The cover of Will Counts’ book on the Little Rock Central High desegregation is this image of Hazel and Elizabeth from that first day of school in 1957. Its title -- A Life is More Than a Moment. Though that is certainly true, we each have moments that define us and we hope those moments are representative of who we choose to be, what we choose to make of ourselves and our world, and how we choose to be influential. It is unfortunate to be caught at our worst and often a long battle to combat those errant moments. Like that first tattoo, we are often scared that if we commit to something permanent and risky, we may regret it later. I seem to have that fear with my dissertation topic. Is it big enough, bold enough, important enough? I know I am not Hazel in a vitriolic state, but I don't want to be anyone at all in that crowd, trapped behind the moat of even a hint of indifference. We may not be defined by a single moment, but we have only so many moments at our disposal, moments where we can choose action over inaction, right over complacency, and risk over comfort. Yet we are also pawns in the photographer's game, where one image may show us in light, another may show us in shadow, and the best we can do is be poised and ready.

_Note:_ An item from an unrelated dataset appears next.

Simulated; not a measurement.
{"formula": "Cu2MgO4", "space_group": "I4_1/amd", "property": "refractive index and optical absorption", "method": {"name": "r²SCAN by independent particles, moved to HSE06's gap, without excitons, local fields, phonons or spin–orbit coupling", "program": "dft"}, "notes": ["The onsets share the error of HSE06's gap. In our one test on a compound with trivalent Cu, Ag or Au, the mixed-valent AgO, HSE06's gap was a few tenths of an eV narrower than the measured one, though it often overstates other metals' gaps between d levels.", "Coordinates of k are in the reciprocal axes of the conventional cell.", "The remaining notes are on the crystal's structure and ground state.", "In our tests on oxides and fluorides of Cu or Ag that is beyond divalent, the gap in r²SCAN was typically 45 to 65% narrower than HSE06's, which may itself be too wide."], "caution": "Some of these results are doubtful; see the notes after them.", "values": {"refractive_index_at_long_wavelengths": 2.23, "electronic_permittivity": 4.96, "refractive_index_at_589_nm": 2.39, "refractive_index_at_589_nm_by_polarisation": {"across c": 2.63, "along c": 1.82}, "birefringence_at_long_wavelengths": 0.703, "birefringence_at_589_nm": 0.814, "abbe_number": null, "onset_of_direct_absorption_at_1_per_μm_eV": 2.77, "onset_above_band_gap_eV": 0.3, "onset_of_direct_absorption_at_10_per_μm_eV": 3.13, "direct_absorption_at_589_nm_per_μm": 0, "efficiency_of_an_ideal_solar_cell_0.5_μm_thick_by_direct_absorption_percent": 6.8}, "structure": {"origin_choice": 2, "cell": {"a": 5.409, "c": 10.755}, "sites": [["Cu", "8c", 0, 0, 0], ["Mg", "4b", 0, 0.25, 0.375], ["O", "16h", 0, 0.0241, 0.7466]], "relaxed_in": "r²SCAN", "starting_structure": "a calculated one from the Materials Project"}, "ground_state": {"method": "r²SCAN", "program": "dft", "energy_above_hull_meV_per_atom": 46, "magnetic_order": "none"}, "notes_on_the_results": {"notes": ["The shift to HSE06's gap, of 1.65 eV, is probably set by d or f levels. It would then be false for the other transitions, and this spectrum far from the real one.", "Every transition is moved up by 1.65 eV, which makes the least direct gap 2.73 eV, as in HSE06. The band gap in HSE06 is 2.47 eV, and without phonons nothing is absorbed between the two.", "The transition across r²SCAN's least direct gap, at a point near k = (0.43, 0.43, 0.49), is forbidden or nearly so: its Kane energy 2|p|²/m is under 0.01 eV. The first transition at that point whose mean Kane energy is 1 eV or more lies 2.08 eV higher.", "The polarisations' onsets lie close together: their spread, from where one reaches 1 per μm to where all do, is 0.05 eV.", "Up to 10 eV, the mean ε₂, smoothed, has peaks of 2.5 at 3.3 eV, 11 at 4.9 eV, 3.6 at 6.5 eV and 2.1 at 8.3 eV.", "The mean index rises by 0.1813 from 656 to 486 nm, for an Abbe number of 7.7, which doesn't count, since the crystal absorbs at or near those wavelengths.", "Sunlight (AM1.5G) offers 6.6 mA/cm² above the band gap of 2.47 eV, of which a film 500 nm thick on a mirror, with no reflection at its front, absorbs 3.4 by direct transitions. With only the radiative loss of a perfect absorber with that gap, a film's efficiency would be 6.8%. That is as uncertain as the absorption near the edge.", "The shift exceeds the gap that it corrects, so the strength of the absorption near the edge is uncertain.", "If this gap lies between the filled and the empty d levels of Cu, HSE06 may overstate it, since in pyrite it sets such levels over 1 eV farther apart than GW does (Zhang and Jiang, 2021, Front. Chem. 9, 747972). The onsets would then be too high, and the index too low.", "In hindsight, the test on AgO probably shows no error of HSE06's.", "The remaining notes are on the crystal's structure and ground state.", "Another structure of this formula, one from the Materials Project in space group I4_1/a, lies 35 meV per atom below the crystal."], "on_the_method": {"known_error": "In our test on pyrite, in which so large a shift was set by d levels, this method put the edge of absorption over 1 eV too high."}}, "run_times": {"this_property": ["HSE06 single point with band energies (14 atoms, 5×5×5 k-mesh, bands at 6 k-points): 31 s on 16 vCPUs (AMD EPYC).", "r²SCAN single point with independent-particle optics, 2 runs (14 atoms, 200 k-points): 12 s (1 k-point for the optics, 18 empty bands) and 4.1 min (37 empty bands) on 4 vCPUs (AMD EPYC).", "Together these used 25 vCPU-minutes."]}}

Any exhibit, any single photograph, that can stir such grand emotions is worth a short trip and even a small exhibition price. Road to Freedom: Photographs of the Civil Rights Movement, 1956–1968 runs through March 7, 2010 at the Skirball. More information can be found at their website.
[i] The museum was closing, it was nearly 5:00, so I typed this quote quickly into my phone as the guards checked their watches. I missed recording the credit, but I'm pretty sure it was Martin Luther King Jr.
[ii] Viola Liuzzo was shot by four men driving alongside her as she and another volunteer, a young African-American man named Leroy Moton, were shuttling marchers back to Selma after the completion of the march to Montgomery. One of the men in the vehicle that shot her was an undercover FBI agent.
[iii] The marchers were given a two minute warning by the troopers to abandon their march and disassemble. Roughly a minute and a half into the warning, the troopers began chasing, beating, and spraying the marchers with tear gas.